§ **INSTRUCTIONS FOR THE TASK**: Retype the data in its entirety, with no word changed.

§ **THE INPUT**:
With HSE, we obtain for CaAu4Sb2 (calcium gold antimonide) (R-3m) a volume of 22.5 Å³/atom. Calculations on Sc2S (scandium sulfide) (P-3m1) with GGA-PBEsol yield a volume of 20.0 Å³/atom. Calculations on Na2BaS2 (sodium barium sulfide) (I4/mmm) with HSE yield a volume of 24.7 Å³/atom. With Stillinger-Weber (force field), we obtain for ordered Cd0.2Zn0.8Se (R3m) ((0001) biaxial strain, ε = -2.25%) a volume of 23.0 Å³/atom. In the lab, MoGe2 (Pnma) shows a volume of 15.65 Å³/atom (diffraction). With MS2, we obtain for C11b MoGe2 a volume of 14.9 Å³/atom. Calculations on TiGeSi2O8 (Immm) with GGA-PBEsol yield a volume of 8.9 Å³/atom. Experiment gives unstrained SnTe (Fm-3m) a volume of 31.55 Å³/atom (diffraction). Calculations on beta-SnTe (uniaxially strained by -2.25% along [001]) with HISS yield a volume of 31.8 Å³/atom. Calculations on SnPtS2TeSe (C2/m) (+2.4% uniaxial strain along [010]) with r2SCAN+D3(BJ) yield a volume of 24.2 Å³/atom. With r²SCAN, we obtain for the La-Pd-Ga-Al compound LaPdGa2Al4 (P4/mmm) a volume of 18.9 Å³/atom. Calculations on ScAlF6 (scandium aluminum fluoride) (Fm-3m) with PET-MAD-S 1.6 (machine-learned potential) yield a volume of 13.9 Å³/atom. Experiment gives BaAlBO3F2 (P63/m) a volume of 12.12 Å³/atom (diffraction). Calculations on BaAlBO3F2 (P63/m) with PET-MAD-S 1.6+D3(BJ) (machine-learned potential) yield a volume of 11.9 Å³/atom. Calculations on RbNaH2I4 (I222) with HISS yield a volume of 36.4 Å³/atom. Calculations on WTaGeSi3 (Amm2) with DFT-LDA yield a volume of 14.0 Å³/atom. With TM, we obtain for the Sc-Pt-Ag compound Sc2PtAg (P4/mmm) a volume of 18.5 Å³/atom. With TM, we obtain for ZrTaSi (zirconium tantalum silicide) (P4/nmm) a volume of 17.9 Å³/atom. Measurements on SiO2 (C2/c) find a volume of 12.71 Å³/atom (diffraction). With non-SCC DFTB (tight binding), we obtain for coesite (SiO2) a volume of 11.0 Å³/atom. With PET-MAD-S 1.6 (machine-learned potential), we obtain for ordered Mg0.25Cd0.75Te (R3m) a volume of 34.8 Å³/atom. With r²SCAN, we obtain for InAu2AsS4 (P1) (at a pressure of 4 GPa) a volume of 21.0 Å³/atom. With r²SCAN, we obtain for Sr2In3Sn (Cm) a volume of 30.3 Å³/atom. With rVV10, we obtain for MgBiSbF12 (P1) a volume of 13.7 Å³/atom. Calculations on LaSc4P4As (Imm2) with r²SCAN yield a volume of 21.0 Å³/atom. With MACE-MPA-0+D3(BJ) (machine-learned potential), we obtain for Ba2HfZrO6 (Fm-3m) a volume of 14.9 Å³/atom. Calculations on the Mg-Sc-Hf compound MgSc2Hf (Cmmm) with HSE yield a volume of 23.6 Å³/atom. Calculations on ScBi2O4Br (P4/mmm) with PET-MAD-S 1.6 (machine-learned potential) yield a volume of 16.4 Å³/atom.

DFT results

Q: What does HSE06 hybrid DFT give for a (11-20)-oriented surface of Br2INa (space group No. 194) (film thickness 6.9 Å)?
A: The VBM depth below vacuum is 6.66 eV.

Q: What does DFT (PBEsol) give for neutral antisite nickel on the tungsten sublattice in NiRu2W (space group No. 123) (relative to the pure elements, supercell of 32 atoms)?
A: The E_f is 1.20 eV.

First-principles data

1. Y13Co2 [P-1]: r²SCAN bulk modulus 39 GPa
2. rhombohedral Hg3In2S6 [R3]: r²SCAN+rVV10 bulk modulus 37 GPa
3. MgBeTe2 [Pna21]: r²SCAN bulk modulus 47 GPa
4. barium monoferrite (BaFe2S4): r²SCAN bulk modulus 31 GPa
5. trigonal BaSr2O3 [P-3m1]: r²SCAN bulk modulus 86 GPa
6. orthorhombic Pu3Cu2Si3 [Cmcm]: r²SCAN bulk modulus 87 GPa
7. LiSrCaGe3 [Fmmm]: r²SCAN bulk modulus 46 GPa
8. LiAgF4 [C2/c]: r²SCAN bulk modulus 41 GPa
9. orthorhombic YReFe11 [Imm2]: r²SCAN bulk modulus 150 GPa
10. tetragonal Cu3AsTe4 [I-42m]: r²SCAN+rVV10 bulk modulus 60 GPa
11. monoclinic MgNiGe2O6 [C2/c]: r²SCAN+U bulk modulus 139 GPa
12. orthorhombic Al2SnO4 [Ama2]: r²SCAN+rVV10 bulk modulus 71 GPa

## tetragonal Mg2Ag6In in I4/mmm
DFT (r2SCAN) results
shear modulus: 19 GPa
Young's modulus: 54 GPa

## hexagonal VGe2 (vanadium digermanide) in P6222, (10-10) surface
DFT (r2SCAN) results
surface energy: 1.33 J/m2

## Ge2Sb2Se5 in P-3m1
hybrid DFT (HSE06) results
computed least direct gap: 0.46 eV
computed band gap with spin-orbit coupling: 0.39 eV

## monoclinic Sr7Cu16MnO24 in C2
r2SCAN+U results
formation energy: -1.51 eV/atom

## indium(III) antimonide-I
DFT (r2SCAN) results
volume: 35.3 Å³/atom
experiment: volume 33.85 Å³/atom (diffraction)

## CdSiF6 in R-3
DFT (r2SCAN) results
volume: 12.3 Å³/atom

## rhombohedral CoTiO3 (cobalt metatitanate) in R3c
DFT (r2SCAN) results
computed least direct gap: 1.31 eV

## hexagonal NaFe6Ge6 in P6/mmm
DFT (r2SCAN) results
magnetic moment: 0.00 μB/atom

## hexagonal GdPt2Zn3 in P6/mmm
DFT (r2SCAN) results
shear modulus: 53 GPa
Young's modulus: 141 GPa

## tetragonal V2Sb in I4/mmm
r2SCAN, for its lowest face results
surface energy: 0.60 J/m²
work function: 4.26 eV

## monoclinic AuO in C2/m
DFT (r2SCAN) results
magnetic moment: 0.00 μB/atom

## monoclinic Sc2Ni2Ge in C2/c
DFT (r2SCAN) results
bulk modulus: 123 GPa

§ **ANSWER SPACE**:
With HSE, we obtain for CaAu4Sb2 (calcium gold antimonide) (R-3m) a volume of 22.5 Å³/atom. Calculations on Sc2S (scandium sulfide) (P-3m1) with GGA-PBEsol yield a volume of 20.0 Å³/atom. Calculations on Na2BaS2 (sodium barium sulfide) (I4/mmm) with HSE yield a volume of 24.7 Å³/atom. With Stillinger-Weber (force field), we obtain for ordered Cd0.2Zn0.8Se (R3m) ((0001) biaxial strain, ε = -2.25%) a volume of 23.0 Å³/atom. In the lab, MoGe2 (Pnma) shows a volume of 15.65 Å³/atom (diffraction). With MS2, we obtain for C11b MoGe2 a volume of 14.9 Å³/atom. Calculations on TiGeSi2O8 (Immm) with GGA-PBEsol yield a volume of 8.9 Å³/atom. Experiment gives unstrained SnTe (Fm-3m) a volume of 31.55 Å³/atom (diffraction). Calculations on beta-SnTe (uniaxially strained by -2.25% along [001]) with HISS yield a volume of 31.8 Å³/atom. Calculations on SnPtS2TeSe (C2/m) (+2.4% uniaxial strain along [010]) with r2SCAN+D3(BJ) yield a volume of 24.2 Å³/atom. With r²SCAN, we obtain for the La-Pd-Ga-Al compound LaPdGa2Al4 (P4/mmm) a volume of 18.9 Å³/atom. Calculations on ScAlF6 (scandium aluminum fluoride) (Fm-3m) with PET-MAD-S 1.6 (machine-learned potential) yield a volume of 13.9 Å³/atom. Experiment gives BaAlBO3F2 (P63/m) a volume of 12.12 Å³/atom (diffraction). Calculations on BaAlBO3F2 (P63/m) with PET-MAD-S 1.6+D3(BJ) (machine-learned potential) yield a volume of 11.9 Å³/atom. Calculations on RbNaH2I4 (I222) with HISS yield a volume of 36.4 Å³/atom. Calculations on WTaGeSi3 (Amm2) with DFT-LDA yield a volume of 14.0 Å³/atom. With TM, we obtain for the Sc-Pt-Ag compound Sc2PtAg (P4/mmm) a volume of 18.5 Å³/atom. With TM, we obtain for ZrTaSi (zirconium tantalum silicide) (P4/nmm) a volume of 17.9 Å³/atom. Measurements on SiO2 (C2/c) find a volume of 12.71 Å³/atom (diffraction). With non-SCC DFTB (tight binding), we obtain for coesite (SiO2) a volume of 11.0 Å³/atom. With PET-MAD-S 1.6 (machine-learned potential), we obtain for ordered Mg0.25Cd0.75Te (R3m) a volume of 34.8 Å³/atom. With r²SCAN, we obtain for InAu2AsS4 (P1) (at a pressure of 4 GPa) a volume of 21.0 Å³/atom. With r²SCAN, we obtain for Sr2In3Sn (Cm) a volume of 30.3 Å³/atom. With rVV10, we obtain for MgBiSbF12 (P1) a volume of 13.7 Å³/atom. Calculations on LaSc4P4As (Imm2) with r²SCAN yield a volume of 21.0 Å³/atom. With MACE-MPA-0+D3(BJ) (machine-learned potential), we obtain for Ba2HfZrO6 (Fm-3m) a volume of 14.9 Å³/atom. Calculations on the Mg-Sc-Hf compound MgSc2Hf (Cmmm) with HSE yield a volume of 23.6 Å³/atom. Calculations on ScBi2O4Br (P4/mmm) with PET-MAD-S 1.6 (machine-learned potential) yield a volume of 16.4 Å³/atom.

DFT results

Q: What does HSE06 hybrid DFT give for a (11-20)-oriented surface of Br2INa (space group No. 194) (film thickness 6.9 Å)?
A: The VBM depth below vacuum is 6.66 eV.

Q: What does DFT (PBEsol) give for neutral antisite nickel on the tungsten sublattice in NiRu2W (space group No. 123) (relative to the pure elements, supercell of 32 atoms)?
A: The E_f is 1.20 eV.

First-principles data

1. Y13Co2 [P-1]: r²SCAN bulk modulus 39 GPa
2. rhombohedral Hg3In2S6 [R3]: r²SCAN+rVV10 bulk modulus 37 GPa
3. MgBeTe2 [Pna21]: r²SCAN bulk modulus 47 GPa
4. barium monoferrite (BaFe2S4): r²SCAN bulk modulus 31 GPa
5. trigonal BaSr2O3 [P-3m1]: r²SCAN bulk modulus 86 GPa
6. orthorhombic Pu3Cu2Si3 [Cmcm]: r²SCAN bulk modulus 87 GPa
7. LiSrCaGe3 [Fmmm]: r²SCAN bulk modulus 46 GPa
8. LiAgF4 [C2/c]: r²SCAN bulk modulus 41 GPa
9. orthorhombic YReFe11 [Imm2]: r²SCAN bulk modulus 150 GPa
10. tetragonal Cu3AsTe4 [I-42m]: r²SCAN+rVV10 bulk modulus 60 GPa
11. monoclinic MgNiGe2O6 [C2/c]: r²SCAN+U bulk modulus 139 GPa
12. orthorhombic Al2SnO4 [Ama2]: r²SCAN+rVV10 bulk modulus 71 GPa

## tetragonal Mg2Ag6In in I4/mmm
DFT (r2SCAN) results
shear modulus: 19 GPa
Young's modulus: 54 GPa

## hexagonal VGe2 (vanadium digermanide) in P6222, (10-10) surface
DFT (r2SCAN) results
surface energy: 1.33 J/m2

## Ge2Sb2Se5 in P-3m1
hybrid DFT (HSE06) results
computed least direct gap: 0.46 eV
computed band gap with spin-orbit coupling: 0.39 eV

## monoclinic Sr7Cu16MnO24 in C2
r2SCAN+U results
formation energy: -1.51 eV/atom

## indium(III) antimonide-I
DFT (r2SCAN) results
volume: 35.3 Å³/atom
experiment: volume 33.85 Å³/atom (diffraction)

## CdSiF6 in R-3
DFT (r2SCAN) results
volume: 12.3 Å³/atom

## rhombohedral CoTiO3 (cobalt metatitanate) in R3c
DFT (r2SCAN) results
computed least direct gap: 1.31 eV

## hexagonal NaFe6Ge6 in P6/mmm
DFT (r2SCAN) results
magnetic moment: 0.00 μB/atom

## hexagonal GdPt2Zn3 in P6/mmm
DFT (r2SCAN) results
shear modulus: 53 GPa
Young's modulus: 141 GPa

## tetragonal V2Sb in I4/mmm
r2SCAN, for its lowest face results
surface energy: 0.60 J/m²
work function: 4.26 eV

## monoclinic AuO in C2/m
DFT (r2SCAN) results
magnetic moment: 0.00 μB/atom

## monoclinic Sc2Ni2Ge in C2/c
DFT (r2SCAN) results
bulk modulus: 123 GPa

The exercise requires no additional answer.